The solution up to this point has been special case workarounds in the kernel, to disable all kinds of reclamation, just for audio related components. However, this approach is very fragile and does not scale to other users with similar requirements.
This RFC aims to provide a general mechanism suitable both for audio, to replace the existing temporary workarounds, as well as any other component.
Stakeholders
Facilitator:
jamesr@google.com
Reviewers:
eieio@google.com, rashaeqbal@google.com, tombergan@google.com
Consulted:
andresoportus@google.com
Socialization:
This problem and proposal has been discussed in docs with the Zircon team and at the Kernel Evolution Working Group (KEWG).
API design
To provide control of reclamation to the user the profile object will be extended in two ways:
- An additional flag
ZX_PROFILE_INFO_FLAG_MEMORY_PRIORITY
forzx_profile_create
will be added, along with amemory_priority
field. - It will be allowable to apply a profile, via
zx_object_set_profile
, to VMARs.
Initially only two values of the memory_priority
field will be supported:
ZX_PRIORITY_DEFAULT
and ZX_PRIORITY_HIGH
, with high acting to disable all
reclamation permanently. Room is left to support additional levels in the future
to allow for trade offs between minimizing latency and preventing OOMs.

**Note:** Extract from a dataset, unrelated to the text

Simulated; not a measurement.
{"material": "amorphous Al₃O₃N", "defect": "interstitial Cl", "method": "These results are calculated by density functional theory, in the hybrid HSE06 unless a key names another functional. The film is modelled by 6 periodic cells, with no surface, which were chosen from 12 for a low energy and a wide gap. First the learned potential PET-MAD-S 1.6 quenched them from the melt at about 60 K/ps, with springs to keep hot anions from pairing. r²SCAN then aged each by keeping whichever of over 100 local disturbances lowered it, and r²SCAN+rVV10 relaxed it to zero stress. Plain r²SCAN then relaxed its atoms once more. Each site is a random hollow of a cell. The film only relaxes about the defect, and isn't melted or annealed with it, so an impurity that was there during growth may be bonded otherwise. The search can move the defect by a bond or more, and to another place at each charge. Our plane-wave PAW DFT code relaxed each charge at fixed volume and spin, first in r²SCAN (500 eV) from distorted starts and from the neighbouring charges' structures, and then in HSE06 (450 eV) from the best of those, at the k-point (¼, ¼, ¼), with Γ too for the band edges. Spin–orbit coupling and zero-point motion are left out. Charged cells have Kumagai and Oba's correction, and vertical levels that of Gake et al., both in our own code, with the film's dielectric constants from perturbation theory in r²SCAN, at Γ in one to three of its cells.", "known_error": "In our tests, mostly on vacancies, H and main-group guests in oxides and nitrides, a site's thermodynamic level in HSE06 moved by 0.05 eV in VASP at the same structures (root mean square), by 0.2 in a cell four times as large, and by 0.2 with 60% more starts, which moved a mean of six sites by 0.1. Most hardly moved, and a few by 1 eV or more. Those starts moved HSE06's vertical levels by 0.4 eV, and formation energies in both HSE06 and r²SCAN by 0.2, apart from two sites in Si₃N₄. Where we compared them, HSE06's gaps of such cells lay from about 1.5 eV under measured ones (SiO₂ and AlN) to about 1 over (Nb₂O₅), so whether a level near an edge is in a real film's gap isn't settled.", "check_against_measurements": "We found no measured level of an identified defect in an amorphous nitride. In HSE06, eleven vertical levels in amorphous oxides were 0.9 eV from measured absorption, photoemission and detrapping energies (root mean square), which misses our bar of 0.6, though an absorption also has the attraction that these leave out. The error in a change was 1.2 eV, against 2.1 for predicting none. HSE06's thermodynamic levels in two silicate glasses failed against redox potentials in melts: under 80% of pairs were in order, and changes were worse than predicting none. A melt compensates each charge and these cells don't, and the errors follow the defect's charge, by about 1 eV for each unit.", "definitions": "A level is the Fermi level at which two relaxed charges are equal in energy, whatever barrier lies between them. A vertical level keeps the atoms of its first charge, and has no attraction between electron and hole. Each method's edges are its own highest filled and lowest empty levels of the same cell with nothing added. They can be tail states, and they and the film's own traps can lie on the miscoordinated atoms that a fast quench leaves. U is the level at which a charge gains an electron less that at which it loses one. It is given only at sites where every carrier is on or beside the defect, so its mean needn't be the difference of the mean levels. A carrier counts as spread if under about half of it lies in a sphere of 15 atoms' volume. So small a cell can't hold a shallow, hydrogen-like state. A state with no unpaired electron is spin-restricted. Each method has its own state of each charge, which is the lowest that it found, except that one with a spread carrier has to be 0.7 eV lower to count, and one with a carrier trapped elsewhere 0.5 eV. Charges that weren't tried can be lower, as the film itself can trap further carriers. A bond is any contact within 0.45 Å of the covalent radii's sum that no third atom bridges at over 80°. Formation energies have the Fermi level at the method's own valence edge, and exchange atoms with Cl₂ molecules. They leave out what the glass itself gained, where undoing the defect shows a gain. An atom's spin or share is that in its Voronoi cell.", "charges_tried": ["+1", "0", "−1"], "site": "1 of 6", "place_angstrom": [6.85, 1.65, 2.43], "the_host_cells_atoms_by_number_of_bonds_in_r2scan": {"Al": {"4": 28, "5": 18, "6": 2}, "N": {"4": 16}, "O": {"3": 42, "4": 6}}, "structure_before_relaxing_made_from_the_r2scan_host": {"lattice_angstrom": [[10.774, 0.157, -0.122], [0.156, 10.521, -0.106], [-0.125, -0.107, 10.393]], "positions_angstrom": {"Al1": [5.99, 8.97, 6.45], "Al2": [10.01, 6.45, 3.83], "Al3": [9.03, 1.43, 5.79], "Al4": [8.91, 4.78, 9.29], "Al5": [5.64, 1.36, 5.29], "Al6": [7.68, 0.82, 0.96], "Al7": [2.91, 2.69, 2.61], "Al8": [1.27, 5.14, 8.08], "Al9": [4.89, 2.21, 9.53], "Al10": [9.44, 9.03, 2.05], "Al11": [3.37, 8.53, 4.75], "Al12": [6.07, 7.65, 3.89], "Al13": [5.68, 3.26, 1.41], "Al14": [7.52, 6.14, 5.97], "Al15": [10.36, 1.23, 1.78], "Al16": [0.39, 3.53, 4.42], "Al17": [7.42, 10.26, 3.69], "Al18": [6.94, 5.5, 3.08], "Al19": [7.24, 8.26, 1.04], "Al20": [1.81, 1.63, 10.02], "Al21": [9.11, 9.63, 8.13], "Al22": [4.69, 8.65, 9.72], "Al23": [5.06, 0.33, 1.96], "Al24": [8.85, 3.89, 2.1], "Al25": [1.78, 0.96, 4.71], "Al26": [5.54, 5.31, 9.24], "Al27": [4.84, 6.03, 6.11], "Al28": [10.25, 7.15, 7.22], "Al29": [6.33, 3.28, 6.9], "Al30": [2.38, 6.76, 10.2], "Al31": [2.74, 8.06, 7.6], "Al32": [7.39, 7.44, 8.73], "Al33": [1.24, 9.18, -0.06], "Al34": [1.91, 7.12, 2.56], "Al35": [1.87, 6.08, 5.5], "Al36": [10.3, 6.59, 0.78], "Al37": [6.49, 0.01, 8.87], "Al38": [3.19, 3.37, 5.77], "Al39": [1.0, 2.23, 6.86], "Al40": [0.38, 3.56, 1.07], "Al41": [0.56, 10.11, 7.22], "Al42": [9.68, 1.63, 9.02], "Al43": [9.36, 4.03, 6.96], "Al44": [2.33, 10.33, 2.22], "Al45": [8.98, 8.81, 5.14], "Al46": [3.57, 0.42, 7.5], "Al47": [3.39, 4.56, 0.68], "Al48": [4.64, 7.42, 1.71], "N49": [1.4, 6.79, 7.15], "N50": [10.15, 3.0, 5.73], "N51": [7.06, 8.84, 4.82], "N52": [2.11, 2.83, 4.29], "N53": [2.14, 3.19, 0.93], "N54": [9.74, 4.83, 0.56], "N55": [3.16, 6.29, 1.48], "N56": [6.66, 8.75, 9.76], "N57": [10.15, 5.36, 7.97], "N58": [4.9, 3.92, 10.24], "N59": [5.91, 1.47, 0.71], "N60": [2.81, 8.33, 9.42], "N61": [6.42, 7.02, 2.15], "N62": [4.21, 7.85, 6.32], "N63": [7.74, 9.84, 1.96], "N64": [6.2, 5.98, 4.72], "O65": [4.31, 3.71, 2.37], "O66": [7.42, 9.76, 7.37], "O67": [1.89, 8.7, 1.81], "O68": [4.75, -0.51, 8.6], "O69": [4.79, 9.22, 1.15], "O70": [10.84, 9.83, 8.81], "O71": [1.8, 3.84, 6.99], "O72": [7.35, 5.7, 9.3], "O73": [8.72, 5.33, 3.31], "O74": [2.31, 5.14, 9.49], "O75": [9.72, 8.23, 3.62], "O76": [10.38, 10.09, 1.11], "O77": [4.94, 2.91, 5.73], "O78": [0.61, 7.18, 10.34], "O79": [9.13, 6.86, 5.64], "O80": [7.71, 4.49, 6.58], "O81": [4.86, 6.79, 9.92], "O82": [5.05, 10.56, 6.09], "O83": [8.79, 0.1, 4.65], "O84": [4.45, 8.07, 3.44], "O85": [2.8, 10.04, 4.12], "O86": [5.85, 0.78, 3.61], "O87": [10.16, 8.96, 6.5], "O88": [1.85, 0.24, 0.53], "O89": [3.33, 1.58, 9.03], "O90": [7.06, 4.02, 2.12], "O91": [2.33, 9.75, 7.17], "O92": [3.51, 1.04, 2.34], "O93": [2.07, 7.37, 4.32], "O94": [0.46, 5.27, 4.8], "O95": [2.72, 1.62, 6.4], "O96": [0.7, 1.71, 8.53], "O97": [9.4, 0.74, 7.43], "O98": [7.26, 1.95, 5.84], "O99": [10.54, 3.45, 2.64], "O100": [5.31, 4.86, 7.5], "O101": [0.86, 0.83, 3.06], "O102": [0.33, 6.33, 2.46], "O103": [8.96, 7.67, 1.02], "O104": [6.68, 7.24, 7.11], "O105": [3.39, 5.18, 5.51], "O106": [10.62, 2.14, 0.23], "O107": [0.5, 0.65, 5.9], "O108": [8.19, 0.52, 9.65], "O109": [8.87, 3.16, 8.53], "O110": [6.04, 1.97, 8.24], "O111": [8.69, 1.96, 1.89], "O112": [9.06, 7.84, 8.43], "Cl113": [6.85, 1.65, 2.43]}}, "gap_in_hse06_ev": 4.67, "gap_in_r2scan_ev": 3.72, "levels": [{"charges": "+1/0", "above_valence_edge_in_hse06_ev": 2.03, "below_conduction_edge_in_hse06_ev": 2.64, "above_valence_edge_in_r2scan_ev": 1.08, "notes_on_hse06": ["Here a carrier lies mainly on the film's atoms beyond the defect's first neighbours at charge +1 and 0, in a trap that the film has anyway or that the defect made."]}, {"charges": "0/−1", "above_valence_edge_in_hse06_ev": 1.84, "below_conduction_edge_in_hse06_ev": 2.83, "above_valence_edge_in_r2scan_ev": 1.21, "notes_on_hse06": ["Here a carrier lies mainly on the film's atoms beyond the defect's first neighbours at charge 0, in a trap that the film has anyway or that the defect made."]}, {"charges": "+1/−1", "above_valence_edge_in_hse06_ev": 1.93, "below_conduction_edge_in_hse06_ev": 2.73, "above_valence_edge_in_r2scan_ev": 1.14, "notes_on_hse06": ["Here a carrier lies mainly on the film's atoms beyond the defect's first neighbours at charge +1, in a trap that the film has anyway or that the defect made."]}], "states_in_hse06": [{"charge": "+1", "unpaired_electrons": 0, "carriers": "some trapped elsewhere in the film", "lowest_of_the_charges_tried_at_fermi_levels": "below 1.93 eV", "formation_energy_in_hse06_ev": -1.2, "formation_energy_in_r2scan_ev": -0.64, "correction_included_in_hse06_ev": 0.53, "bonds_of_the_added_Cl": "Al at 2.46, Al at 2.54 Å", "new_bonds_between_anions": ["N56–O81 at 1.50 Å"], "trapped_pairs": [{"what": "two holes, in a new bond", "mainly_on": [{"atom": "N56", "from_the_added_atom_angstrom": 7.1, "bonds": "O at 1.50, Al at 1.85, Al at 1.91, Al at 1.93 Å"}, {"atom": "O81", "from_the_added_atom_angstrom": 6.3, "bonds": "N at 1.50, Al at 1.83, Al at 2.15 Å"}]}], "other_minima": [{"uncorrected_energy_over_this_in_hse06_ev": 0.76, "unpaired_electrons": 2}], "unpaired_electrons_tried_in_either_method": [0, 2], "starts": {"HSE06": 3, "r²SCAN": 25}, "largest_force_ev_per_angstrom": 0.05, "relaxed_positions_of_atoms_that_moved_over_0.15_angstrom": {"Al6": [7.57, 0.9, 0.81], "Al9": [4.81, 2.11, 9.68], "Al14": [7.56, 6.05, 5.85], "Al22": [4.68, 9.06, 9.76], "Al26": [5.63, 5.16, 9.28], "Al29": [6.23, 3.42, 6.94], "Al32": [7.42, 7.2, 8.59], "Al33": [0.9, 9.31, 0.17], "Al37": [6.59, 0.66, 8.04], "N56": [6.22, 7.89, 9.82], "N59": [5.84, 1.6, 0.87], "N60": [3.18, 8.17, 9.3], "O65": [4.34, 3.77, 2.52], "O66": [7.33, 9.55, 7.52], "O68": [4.99, -0.05, 8.9], "O70": [10.71, 9.91, 8.9], "O72": [7.41, 5.5, 9.19], "O78": [0.58, 7.35, 10.32], "O81": [5.34, 6.73, 10.18], "O82": [5.14, 10.59, 6.37], "O86": [5.72, 0.62, 3.75], "O90": [7.07, 4.29, 1.76], "O96": [0.7, 1.55, 8.46], "O98": [7.14, 1.58, 6.38], "O104": [6.7, 7.12, 7.0], "O108": [8.04, 0.54, 9.49], "O110": [5.97, 2.33, 8.37], "O111": [8.69, 2.03, 1.55], "Cl113": [7.7, 2.8, 4.04]}}, {"charge": "0", "unpaired_electrons": 1, "carriers": "some trapped elsewhere in the film", "formation_energy_in_hse06_ev": 0.83, "formation_energy_in_r2scan_ev": 0.44, "bonds_of_the_added_Cl": "Al at 2.45, Al at 2.62 Å", "atoms_with_most_spin": [{"atom": "N56", "spin": 0.73, "from_the_added_atom_angstrom": 6.8, "bonds": "Al at 1.80, Al at 1.84, Al at 1.91 Å"}, {"atom": "O81", "spin": 0.2, "from_the_added_atom_angstrom": 6.5, "bonds": "Al at 1.78, Al at 2.02, Al at 2.10 Å"}], "unpaired_electrons_tried_in_either_method": [1], "starts": {"HSE06": 2, "r²SCAN": 24}, "largest_force_ev_per_angstrom": 0.028, "relaxed_positions_of_atoms_that_moved_over_0.15_angstrom": {"Al1": [6.05, 8.81, 6.41], "Al9": [4.81, 2.14, 9.69], "Al21": [9.01, 9.68, 8.28], "Al22": [4.69, 8.84, 9.71], "Al29": [6.21, 3.44, 6.97], "Al32": [7.44, 7.26, 8.63], "Al37": [6.29, 0.6, 7.74], "Al46": [3.47, 0.46, 7.62], "Al47": [3.29, 4.61, 0.57], "N56": [6.54, 8.35, 9.76], "O65": [4.46, 3.63, 2.62], "O68": [4.83, -0.27, 8.7], "O81": [4.94, 6.79, 10.09], "O82": [5.2, 10.69, 6.26], "O86": [5.76, 0.61, 3.67], "O90": [7.11, 4.26, 1.73], "O98": [7.14, 1.65, 6.34], "O110": [5.9, 2.25, 8.32], "O111": [8.73, 1.96, 1.63], "Cl113": [7.65, 2.85, 4.05]}}, {"charge": "−1", "unpaired_electrons": 0, "lowest_of_the_charges_tried_at_fermi_levels": "above 1.93 eV", "formation_energy_in_hse06_ev": 2.66, "formation_energy_in_r2scan_ev": 1.65, "correction_included_in_hse06_ev": 0.01, "bonds_of_the_added_Cl": "Al at 2.38, Al at 2.53 Å", "unpaired_electrons_tried_in_either_method": [0], "starts": {"HSE06": 1, "r²SCAN": 14}, "largest_force_ev_per_angstrom": 0.021, "relaxed_positions_of_atoms_that_moved_over_0.15_angstrom": {"O86": [5.75, 0.6, 3.69], "O90": [7.19, 4.44, 1.45], "O98": [7.24, 1.83, 6.04], "O111": [8.71, 2.03, 1.74], "Cl113": [6.86, 3.18, 3.69]}}]}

When a profile is applied to a VMAR, assuming that profile has a valid
memory_priority
, it is immediately applied to that VMAR and all its
subregions, overriding any previously applied profiles.
It is a requirement that the kernel will respect the ZX_PRIORITY_HIGH
setting and the kernel MUST disable any dynamic reclamation in the marked VMARs.
The ZX_PRIORITY_DEFAULT
setting has no particular meaning, and does not have
to be respected. In particular the kernel is allowed, primarily for ease of
implementation, to extend ZX_PRIORITY_HIGH
requests to wider ranges that
are marked ZX_PRIORITY_DEFAULT
.
Although over application is always allowed, if an address space goes from
having some ZX_PRIORITY_HIGH
VMARs to have none, then the kernel SHOULD
return to the same state equivalent to if no profiles had ever been applied.
Information queries
The ZX_INFO_KMEM_STATS_EXTENDED
topic of zx_object_get_info
will be
extended to report an additional field:
// The amount of memory in VMOs that would otherwise be tracked for
// reclamation, but has had reclamation disabled.
uint64_t vmo_reclaim_disabled_bytes;
Component usage
User-space components do not typically use zx_profile_create
etc directly,
rather they invoke a ProfileProvider
service. Here the SetProfileByRole
method of the ProfileProvider
will be relaxed to accept arbitrary handles,
instead of just threads.
Kernel design
This section describes how the objects in the kernel would be changed to accommodate the information from the profile. The goal being to ensure that any part of the system that might need to know the memory priority in order to make a decision has efficient access to it. Where possible this design favors doing work at the point of profile application under the assumption that profile applications will be infrequent compared to other operations.
Reduction to boolean
The kernel objects involved in reclamation are:
VmAspace
- Controls page table mappings and page table reclamation goes through here.VmAddressRegion
- Not currently involved in reclamation, but the creation of all page table mappings happens through this object.VmObject
- Any eviction, or future page reclamation strategies, go through theVmObject
.
Aside from the VmAddressRegion
, which is the object the profile is applied to,
each of these objects can query, for any of their sub ranges, what VMARs exist
in that range and the applied memory priority.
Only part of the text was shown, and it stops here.